In 1721 a new bank or loan for forty thousand pounds was established upon the same principle as the first. Hemp and flax were received in payment of interest. Specie had become so scarce that an English half-penny passed for three half-pence, and it was soon manifest that the introduction of paper money had raised prices and encouraged speculation in land.
But nothing occurred to break the monotony of colonial life so important as the capture in 1723 of a pirate schooner and the trial of her crew by a court of admiralty. Twenty-six of the prisoners were condemned to death, hanged at Gravelly or Bull’s Point, and buried on Goat Island between high and low water mark.

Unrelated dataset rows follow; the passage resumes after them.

A fitted model's guesses for materials that may not exist.

With ML-DFT (r2SCAN), we obtain for triclinic LiCaYMg3N4 (#1) a largest shear d of 13.8 pC/N.
With ML-DFT (r2SCAN), we obtain for monoclinic Ag2HgSiSeTe3 (#8) a largest shear d of 30.9 pC/N.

Formula  Symmetry  Case  Theory  Remark  Result
SrNiRhSn2  P21/m  -  ML-DFT-r2SCAN  -  plasma frequency 3.92 eV
P-4m2 AlInAs2(112) [zincblende (110)] on P21/m Bi2In4S9(100)  -  -  ML-r²SCAN+rVV10 with HSE06 band edges  -  valence offset (film less substrate) 1.60 eV
Y2W3O12  Pbcn  fluorine at the oxygen position (FO)  ML-DFT-HSE06  further charges may be stable  transition level above valence band (0/-1) 5.49 eV
MgVGeO4  Pnma  -  ML-DFT-r2SCAN  -  formation energy -2.35 eV per atom
amorphous Sb0.42Te0.58  -  -  an ML model of a learned potential  -  density 6.03 g/cm³
Ca3Nb2O8  I41/a  (001) surface  ML-DFT-r2SCAN  -  ionization potential 6.53 eV
Ba2In3Sn  Pmm2  (101) face  an ML model of the study of adsorption in HSE06+D4 (starting from r²SCAN's structures)  -  adsorption energy of H2O by HSE06+D4 -0.75 eV
amorphous Zr0.42Al0.33La0.25O1.71  -  -  ML-DFT-r2SCAN  a learned potential made the glass  static dielectric constant 19.4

One of the important events of 1722–3, and which must be considered as a favorable indication of the increase of population was the division of Kingston into two towns. In 1724 the failure of the crops led again to the prohibition of the exportation of grain. Two thousand bushels of Indian corn were bought on public account and sold to the people at low prices. In Newport no one was allowed to have more than four bushels at a time—in the other towns not more than eight. The temperance question, also, began to attract attention at an early day, and various efforts were made to check drunkenness. Among them was an act prohibiting the selling of liquor to common drunkards, and to ensure the carrying out of the act town councils were required to post in their own and the neighboring towns those who came under it. In nothing, however, was the progress of the Colony more evident than in the growth of the religious sentiments. The soul liberty of its founder had been mistaken for license. Towards the close of the seventeenth century Cotton Mather had written: “Rhode Island is a colluvies of Antinomians, Familists, Anabaptists, Anti-Sabbatarians, Arminians, Socinians, Quakers, Ranters, everything in the world but Roman Catholics and true Christians.” A quarter of a century later he wrote: “Calvinists with Lutherans, Presbyterians with Episcopalians, Pedobaptists with Anabaptists, beholding one another to fear God and work righteousness, do with delight sit down together at the same table of the Lord.” In strict accordance with the fundamental principle of the Colony the pay of the clergy was made by voluntary contribution of their parishioners.